_ACTIVITY_. Where the word "average" appears in a line of the entries below, count that line and give the total alone.

** RECORDS SHOWN follows **

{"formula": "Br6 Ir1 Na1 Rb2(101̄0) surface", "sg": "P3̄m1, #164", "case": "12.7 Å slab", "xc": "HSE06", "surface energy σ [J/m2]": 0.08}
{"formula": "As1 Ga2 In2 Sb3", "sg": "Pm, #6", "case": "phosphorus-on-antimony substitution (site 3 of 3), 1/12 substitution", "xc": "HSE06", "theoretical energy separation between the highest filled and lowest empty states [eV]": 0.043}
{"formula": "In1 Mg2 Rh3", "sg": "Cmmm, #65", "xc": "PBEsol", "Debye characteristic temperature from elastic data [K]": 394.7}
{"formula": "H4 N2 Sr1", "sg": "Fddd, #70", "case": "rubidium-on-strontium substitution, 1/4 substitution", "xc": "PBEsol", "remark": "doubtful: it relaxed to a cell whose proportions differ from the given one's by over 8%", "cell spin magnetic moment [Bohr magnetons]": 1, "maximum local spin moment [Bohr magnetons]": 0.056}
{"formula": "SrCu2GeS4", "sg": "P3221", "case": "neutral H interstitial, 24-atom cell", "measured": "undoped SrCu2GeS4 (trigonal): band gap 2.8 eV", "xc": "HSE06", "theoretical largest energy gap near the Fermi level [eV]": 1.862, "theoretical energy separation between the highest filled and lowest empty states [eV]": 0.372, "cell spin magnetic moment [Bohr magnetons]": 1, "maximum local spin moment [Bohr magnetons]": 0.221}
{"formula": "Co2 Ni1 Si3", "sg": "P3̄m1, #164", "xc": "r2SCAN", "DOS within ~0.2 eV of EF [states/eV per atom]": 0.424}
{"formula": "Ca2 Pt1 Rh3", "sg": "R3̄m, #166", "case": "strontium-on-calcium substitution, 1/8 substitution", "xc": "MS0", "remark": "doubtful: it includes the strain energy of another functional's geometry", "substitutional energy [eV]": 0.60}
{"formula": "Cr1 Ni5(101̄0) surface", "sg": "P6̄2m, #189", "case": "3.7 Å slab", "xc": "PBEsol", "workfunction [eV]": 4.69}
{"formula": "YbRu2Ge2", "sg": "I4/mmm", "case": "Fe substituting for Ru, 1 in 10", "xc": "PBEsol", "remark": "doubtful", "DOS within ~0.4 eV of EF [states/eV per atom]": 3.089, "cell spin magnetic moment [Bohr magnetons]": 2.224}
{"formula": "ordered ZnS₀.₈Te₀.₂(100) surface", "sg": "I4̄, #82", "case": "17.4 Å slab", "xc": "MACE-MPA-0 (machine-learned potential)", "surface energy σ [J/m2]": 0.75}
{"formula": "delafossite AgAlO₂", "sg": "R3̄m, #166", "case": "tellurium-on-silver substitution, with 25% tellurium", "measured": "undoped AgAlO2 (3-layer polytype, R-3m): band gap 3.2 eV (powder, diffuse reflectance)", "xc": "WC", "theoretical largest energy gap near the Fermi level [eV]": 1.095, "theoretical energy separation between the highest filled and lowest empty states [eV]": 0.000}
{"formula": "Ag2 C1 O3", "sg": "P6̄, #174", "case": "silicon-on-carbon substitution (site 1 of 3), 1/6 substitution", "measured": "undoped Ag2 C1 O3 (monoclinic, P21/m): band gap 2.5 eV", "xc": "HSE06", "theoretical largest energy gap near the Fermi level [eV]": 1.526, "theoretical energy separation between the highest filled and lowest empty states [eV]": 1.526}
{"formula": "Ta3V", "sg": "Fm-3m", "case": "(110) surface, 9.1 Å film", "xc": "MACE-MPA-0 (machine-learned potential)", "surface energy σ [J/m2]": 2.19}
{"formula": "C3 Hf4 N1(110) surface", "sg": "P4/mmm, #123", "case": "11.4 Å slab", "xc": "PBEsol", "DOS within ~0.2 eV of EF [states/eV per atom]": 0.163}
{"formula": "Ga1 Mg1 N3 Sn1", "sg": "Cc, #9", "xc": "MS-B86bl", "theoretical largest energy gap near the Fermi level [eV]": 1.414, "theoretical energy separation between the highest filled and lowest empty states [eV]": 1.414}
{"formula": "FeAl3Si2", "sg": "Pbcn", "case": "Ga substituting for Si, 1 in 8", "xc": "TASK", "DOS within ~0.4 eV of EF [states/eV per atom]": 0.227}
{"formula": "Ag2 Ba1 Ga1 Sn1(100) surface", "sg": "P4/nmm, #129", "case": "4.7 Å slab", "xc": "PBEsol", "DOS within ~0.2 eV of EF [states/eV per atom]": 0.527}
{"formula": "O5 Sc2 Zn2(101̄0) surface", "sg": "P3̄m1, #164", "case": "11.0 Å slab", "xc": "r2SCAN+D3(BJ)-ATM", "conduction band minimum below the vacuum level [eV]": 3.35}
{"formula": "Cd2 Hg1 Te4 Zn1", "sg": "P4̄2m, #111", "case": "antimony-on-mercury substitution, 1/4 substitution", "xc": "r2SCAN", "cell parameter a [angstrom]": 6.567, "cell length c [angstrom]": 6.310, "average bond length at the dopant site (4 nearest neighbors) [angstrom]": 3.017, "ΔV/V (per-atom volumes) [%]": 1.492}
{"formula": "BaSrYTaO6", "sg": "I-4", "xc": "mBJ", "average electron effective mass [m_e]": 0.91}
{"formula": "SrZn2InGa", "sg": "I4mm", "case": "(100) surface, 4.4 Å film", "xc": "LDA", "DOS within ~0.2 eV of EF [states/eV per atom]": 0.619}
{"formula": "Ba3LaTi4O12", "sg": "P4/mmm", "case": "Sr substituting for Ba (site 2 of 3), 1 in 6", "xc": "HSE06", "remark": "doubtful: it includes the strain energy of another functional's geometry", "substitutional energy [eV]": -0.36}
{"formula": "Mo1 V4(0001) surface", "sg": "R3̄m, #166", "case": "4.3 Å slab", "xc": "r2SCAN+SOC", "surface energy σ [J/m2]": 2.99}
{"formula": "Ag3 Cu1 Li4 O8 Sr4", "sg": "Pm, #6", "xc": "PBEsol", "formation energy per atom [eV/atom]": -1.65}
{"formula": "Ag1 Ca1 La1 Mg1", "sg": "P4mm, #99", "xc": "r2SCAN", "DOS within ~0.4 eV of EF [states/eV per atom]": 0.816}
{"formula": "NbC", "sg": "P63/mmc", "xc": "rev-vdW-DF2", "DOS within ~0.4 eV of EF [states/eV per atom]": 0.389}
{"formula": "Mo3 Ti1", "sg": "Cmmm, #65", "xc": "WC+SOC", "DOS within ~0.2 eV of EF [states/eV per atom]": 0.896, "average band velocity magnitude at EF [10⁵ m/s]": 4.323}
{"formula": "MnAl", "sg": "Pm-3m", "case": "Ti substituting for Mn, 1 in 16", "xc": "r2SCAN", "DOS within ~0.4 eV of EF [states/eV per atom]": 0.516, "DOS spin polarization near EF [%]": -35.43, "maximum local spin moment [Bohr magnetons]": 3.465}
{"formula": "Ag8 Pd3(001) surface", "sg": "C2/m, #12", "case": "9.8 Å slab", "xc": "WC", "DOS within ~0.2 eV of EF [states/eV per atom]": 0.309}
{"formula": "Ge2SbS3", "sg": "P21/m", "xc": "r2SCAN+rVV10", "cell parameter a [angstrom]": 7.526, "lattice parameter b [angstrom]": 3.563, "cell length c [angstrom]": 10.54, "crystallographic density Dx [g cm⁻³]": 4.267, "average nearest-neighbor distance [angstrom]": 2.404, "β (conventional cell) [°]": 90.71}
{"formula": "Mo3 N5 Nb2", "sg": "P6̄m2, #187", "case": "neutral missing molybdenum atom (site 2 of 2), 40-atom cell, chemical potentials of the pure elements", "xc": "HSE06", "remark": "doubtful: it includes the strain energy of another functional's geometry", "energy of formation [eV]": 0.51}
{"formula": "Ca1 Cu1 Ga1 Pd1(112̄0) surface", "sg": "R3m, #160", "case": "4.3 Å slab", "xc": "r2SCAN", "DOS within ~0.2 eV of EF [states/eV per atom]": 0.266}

** End of RECORDS SHOWN **

_EXERCISE RESPONSE_. 4